Movie reviews
When Gary and his sweetheart Mary (Amy Adams) travel to Hollywood to celebrate their anniversary, Walter tags along, only to discover, during a tour of the dilapidated Muppet Museum, that dastardly oilman Tex Richman (Chris Cooper) plans to buy the museum and tear it down in order to drill for oil. Can Walter, Gary and Mary get the Muppets back together for one last fundraising show? Directed by former Ali G and Flight of the Conchords writer James Bobin, The Muppets is a suitably barnstorming return to form by Kermit, Miss Piggy, Fozzie, et al. The movie is as happy poking fun at the Muppets’ legacy as it is in providing some classically hopeless slapstick courtesy of Fozzie Bear. The Muppets are a little less anarchic than of yore, but Segel’s script is largely intended as a heartwarming homage to the timeless charm of the Muppet Show, and may well end up as the dictionary definition of entertainment for all the family.

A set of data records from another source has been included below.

With r²SCAN, we obtain for CsCuAs (space group C2/m) a formation energy per atom of -0.39 eV atom⁻¹.
Calculations on orthorhombic Cu3TeF8 (space group C222) with r2SCAN-L (remark: doubtful: it includes the strain energy of another functional's geometry) yield a formation energy per atom of -1.52 eV atom⁻¹.
With v2-sregTM, we obtain for hexagonal Ni6ZnGe (nickel zinc germanide) (space group P-6m2) (at the lattice parameters of Ni6ZnSn) a density of electronic states g(E) within roughly 0.2 eV on either side of the Fermi level of 0.954 states/eV per atom, a near-E_F spin polarization of -58.42 % and a maximum local spin moment of 0.300 μ_B.
With r²SCAN, we obtain for tetragonal Cs2TaOI5 (space group I4mm) a mean atomic volume of 43.6 Å³/atom.
Calculations on Zr4Pt2NiPd (space group P1) (P1 order with 56% unlike pairs) with r2SCAN+rVV10 (remark: doubtful: it includes the strain energy of another functional's geometry) yield an energy relative to the ordered Pm structure of -2.455 meV per atom.
With MACE-MPA-0 (machine-learned potential), we obtain for In3GaO (space group Pm-3m) (on the lattice of Y3GaO) a shear modulus (VRH average) of 8.67 GPa, a Young's modulus E in the Hill approximation of 23.91 GPa, a second-order elastic constant C11 of 59.77 GPa, a second-order elastic constant C12 of 19.34 GPa, a second-order elastic constant C44 of 4.51 GPa and a VRH Poisson's ratio of 0.379.
Calculations on tetragonal Ga8P2As4BiSb (space group I-42m) with PET-OMat-S (machine-learned potential) yield a formation energy per atom of -0.24 eV atom⁻¹.
With DD-r2SCANH, we obtain for monoclinic tantalum pentoxide (Ta2O5) (space group C2/m) a calculated direct band gap of 6.137 eV. As measured, Ta2O5 (Amm2) has a band gap of 4.0 eV (powder, diffuse reflectance).
With r2SCAN+rVV10, we obtain for orthorhombic SnH3Cl (space group Cmc21) a directionally averaged hole effective mass (harmonic mean) of 1.706 m₀.
With GGA-PBEsol, we obtain for orthorhombic MnFe2B4 (manganese iron boride) (space group Immm) a mean atomic volume of 7.6 Å³/atom.
With MACE-MPA-0 (machine-learned potential), we obtain for hexagonal intermetallic Fe2CoPd (space group P-6m2) (remark: without LO-TO splitting) a top zone-centre optical mode of 215 cm^-1.
Calculations on orthorhombic Zr2TiPd2Si3 (zirconium titanium palladium silicide) (space group Cmc21) with r2SCAN+rVV10 yield a density of electronic states g(E) within roughly 0.4 eV on either side of the Fermi level of 0.457 states/eV per atom.
With mTASK, we obtain for monoclinic Mg3Al2P4 (magnesium aluminum phosphide) (space group C2/c) (at 3 GPa) a median energy of optical transitions of 6.290 eV.
Calculations on Na2YBiTe4 (space group P2/m) with MACE-MPA-0 (machine-learned potential) (remark: without LO-TO splitting) yield a top zone-centre optical mode of 167 cm^-1.
Calculations on rhombohedral intermetallic CuAu2AgIn2 (space group R3m) with PET-OMat-S (machine-learned potential) (remark: without LO-TO splitting) yield a top zone-centre optical mode of 151 cm^-1.
With r²SCAN, we obtain for cubic intermetallic Ni2CuPb (space group Fm-3m) a mean atomic volume of 13.7 Å³/atom.
With r2SCAN+SOC, we obtain for trigonal intermetallic Au4Ga3Bi3 (space group P3m1) ((0001) biaxial strain, ε = -1%) a density of electronic states g(E) within roughly 0.2 eV on either side of the Fermi level of 0.405 states/eV per atom.
Calculations on C26H10N4O4 (space group P-1) with r2SCAN+D3(BJ) yield a formation energy per atom of 0.03 eV atom⁻¹.
Calculations on Hf2ZrVMn2Si4 (space group Cm) (+1.6% uniaxial strain along [010]) with PET-OMAD-S (machine-learned potential) yield a mean atomic volume of 15.0 Å³/atom.
Calculations on anatase-type zirconia with GGA-PBEsol yield a static dielectric constant of 15.6. As measured, ZrO2 (phase not stated) has a static permittivity of 25 (gate dielectric).
With GFN1-xTB (tight binding), we obtain for cubic intermetallic Ir7Cd (space group Fm-3m) (at the lattice parameters of Ir7Ga) a B_0 of 269 GPa.
Calculations on tetragonal intermetallic VPd (space group P4/mmm) (at the lattice parameters of VAu) with r²SCAN yield an average distance from each atom to its closest neighbor of 2.778 Å and an average nearest-neighbor distance at the 12-coordinate Pd site of 2.824 Å.
Calculations on tetragonal intermetallic ZrNi2In5 (space group I4/mmm) with rMS-RPBEl yield a calculated band gap E_g of 0.00 eV.
Calculations on C22H14N2 (space group P21/c) (at 3 GPa) with HISS yield a calculated band gap E_g of 2.80 eV.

Keira Knightley’s performance in A Dangerous Method (16s) is so outlandish at times that you wouldn’t be surprised to learn that she’d been taking method acting lessons from Muppets drummer Animal. David Cronenberg’s film about the relationship between Sigmund Freud (Viggo Mortensen) and Carl Jung (Michael Fassbender) puts her in an almost impossible position, playing Sabina Spielrein, a woman so conflicted by her masochistic sexual desires that she is at times reduced to a desperate grunting while hunching over like a wounded bird. Sabina recovers to become a well-respected psychologist, although the main thrust of Cronenberg’s narrative veers away from this potentially fascinating tale to concern itself with Freud and Jung, adroitly played by Mortensen and Fassbender, respectively, who are so restrained by comparison with Sabina that they tend to fade into the backdrop whenever she appears. Uneven in tone and fatally unfocused, in terms of its narrative drive, it surprisingly peters out with a whimper rather than a bang.